As a pilot study for the first all–sky radio survey at short wavelengths , we have observed 1216 deg ^ { 2 } of the southern sky at 18 GHz ( 16 mm ) using a novel wide–band ( 3.4 GHz bandwidth ) analogue correlator on one baseline of the Australia Telescope Compact Array ( ATCA ) .
We scanned a region of sky between declination -71 ^ { \circ } and -59 ^ { \circ } with an rms noise level of 15 mJy .
Follow–up radio imaging of candidate sources above a 4 \sigma detection limit of 60 mJy resulted in 221 confirmed detections , for which we have measured accurate positions and flux densities .

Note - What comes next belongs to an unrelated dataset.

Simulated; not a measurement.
{"formula": "Ba2SrNpO6", "space_group": "P2_1/c", "property": "orbital make-up of the electronic states", "method": {"name": "r²SCAN+U (U = 1 eV on Np), with Löwdin's projections of the states", "program": "dft", "known_error": "We haven't tested it with a U on an f shell, and without a U another choice of orbitals often changes a share by 10 to 60% of itself, and typically moves a centre by 0.1 eV, or by 0.3 for an early metal's d and 0.7 for a metal's p."}, "notes": ["The DFT code projects the states on free atoms' orbitals, made orthogonal by Löwdin's method, and our own script averages over energy, so counts and shares are approximate.", "A shell's centre is the mean energy of the middle 80% of its filled states, over all its element's atoms, and its marks are the means around their 10% and 90% points. Its count includes its share of the bonds, so a formally empty shell has one too.", "What a shell has below the lowest energy that is counted, as in the 2s bands of N, O and F, is left out, so its count can be short.", "Energies are from the valence-band top, and states are counted down to −12 eV, or −17 for Ba 5p. A shell may have gaps between its marks, so its centre is a mean and needn't be a level. Weight in a distant band can pull a mark far out, and the centre too.", "The U lowers the filled states of the shell that it acts on and raises the empty ones, so these figures depend on its size.", "In reality the 5f states of Np are much changed by spin–orbit coupling and by correlation, which are left out, so their figures are only a rough guide.", "The shares of the highest filled and the lowest empty state are means over any states that are degenerate with them. Those within 0.3 eV can differ, since a flatter band nearby can outweigh that state.", "The rest of the states lies in shells that aren't named, such as most elements' outer s, or in no orbital, as between the atoms. Most metals' empty p shells aren't projected on, so their neighbours' counts and shares take in part of that weight.", "The empty d shells of Ba and Sr are projected on for the shares, and not for the counts.", "The d shells of Ba, Sr and Np are wide enough to take in part of the neighbours' states, so their weight in the filled states can be too high.", "These states are calculated without spin–orbit coupling, which would split Ba 5p.", "The remaining notes are on the crystal's structure and ground state.", "The ground state's moments on neptunium are the spins alone, without the orbital moments that spin–orbit coupling brings. The real moments on neptunium, and their order, may be quite different, or they may vanish.", "With spin–orbit coupling a gap in r²SCAN+U is usually too narrow, so it needn't be nearer the real one than the gap without.", "r²SCAN+U can choose the wrong magnetic order, or give one to a crystal that really has none."], "caution": "The crystal's structure or ground state is in some doubt; see the notes after the results.", "structure": {"cell": {"a": 6.236, "b": 6.271, "c": 10.767, "beta": 125.05}, "sites": [["Ba", "4e", 0.2575, 0.0322, 0.7495], ["Sr", "2a", 0, 0, 0], ["Np", "2d", 0.5, 0, 0.5], ["O", "4e", 0.1883, 0.0277, 0.2737], ["O", "4e", 0.2794, 0.6927, 0.0419], ["O", "4e", 0.3606, 0.2356, 0.0503]], "relaxed_in": "r²SCAN+U (U = 1 eV on Np)", "starting_structure": "a calculated one from the Alexandria database"}, "values": {"filled_shells": {"Ba 5p": {"electrons_per_atom": 5.9, "centre_eV": -10.72, "lower_mark_eV": -10.9, "upper_mark_eV": -10.1}, "Np 6d": {"electrons_per_atom": 1.8, "centre_eV": -2.67, "lower_mark_eV": -4.6, "upper_mark_eV": -2.3}, "Np 5f": {"electrons_per_atom": 3.6, "centre_eV": -1.08, "lower_mark_eV": -2.0, "upper_mark_eV": 0.0}, "O 2p": {"electrons_per_atom": 4.9, "centre_eV": -1.56, "lower_mark_eV": -2.8, "upper_mark_eV": -0.4}}, "shares_within_0.3_eV_of_the_valence_band_top_percent": {"O 2p": 59, "Np 5f": 33, "Ba 5d": 1, "Sr 4d": 1, "the rest": 6}, "shares_within_0.3_eV_of_the_conduction_band_bottom_percent": {"Np 5f": 86, "O 2p": 10, "Ba 5d": 2, "Sr 4d": 1, "the rest": 1}, "shares_of_the_highest_filled_state_percent": {"Np 5f": 98, "O 2p": 1, "the rest": 1}, "shares_of_the_lowest_empty_state_percent": {"Np 5f": 86, "O 2p": 7, "Sr 4d": 3, "Ba 5d": 3, "the rest": 1}}, "ground_state": {"method": "r²SCAN+U", "program": "dft", "energy_above_hull_meV_per_atom": 0, "magnetic_order": "antiferromagnetic", "kind_of_order_is_decided_in_this_method": false}, "notes_on_the_results": {"notes": ["The highest energy at which Ba 5p holds most of the states is −10.46 eV, and the next band begins 7.20 eV above that.", "The remaining notes are on the crystal's structure and ground state.", "The magnetic order is undecided, since the lowest states are too close to rank with confidence.", "The electrons with a U may settle in several states, and this is the lowest that a search found in this cell.", "The ground state's band edges weren't searched for again with spin–orbit coupling, so its gap with that may be too wide."]}, "run_times": {"this_property": ["r²SCAN+U single point with density of states, 2 runs (40 atoms, 36 k-points, 324-point k-mesh for the density of states, spin-polarised): 2.4 to 2.5 min each on 16 vCPUs (AMD EPYC).", "Of these, the runs added for the analysis of the shells (methods run: r²SCAN+U) used 39 vCPU-minutes.", "Of these, the runs added for the analysis of the band edges (methods run: r²SCAN+U) used 40 vCPU-minutes.", "A calculation may also rest on runs that weren't added for it."]}}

For extragalactic sources , the survey is roughly 70 % complete at a flux density of 126 mJy and 95 % complete above 300 mJy .
Almost half the detected sources lie within a few degrees of the Galactic plane , but there are 123 sources with |b| > 5 ^ { \circ } which can be assumed to be extragalactic .
The differential source counts for extragalactic sources in the range 0.1 \hbox { Jy } \leq S _ { 18 { GHz } } \leq 3 \hbox { Jy } are well fitted by a relation of the form n ( S ) = 57 ( S / \hbox { Jy } ) ^ { -2.2 \pm 0.2 } \hbox { Jy } ^ { -1 } \hbox { sr } ^ { -1 } , in good agreement with the 15 GHz counts published by Taylor et al .
( 2001 ) and Waldram et al .
( 2003 ) .
Over 70 % of the extragalactic sources have a flat radio spectrum ( \alpha _ { 0.843 } ^ { 18 } > -0.5 , S _ { \nu } \propto \nu ^ { \alpha } ) , and 29 % have inverted radio spectra ( \alpha _ { 0.843 } ^ { 18 } > 0 ) .
The optical identification rate is high : 51 % of the extragalactic sources are identified with stellar objects ( candidate QSOs ) , 22 % with galaxies and only 27 % with faint optical objects or blank fields .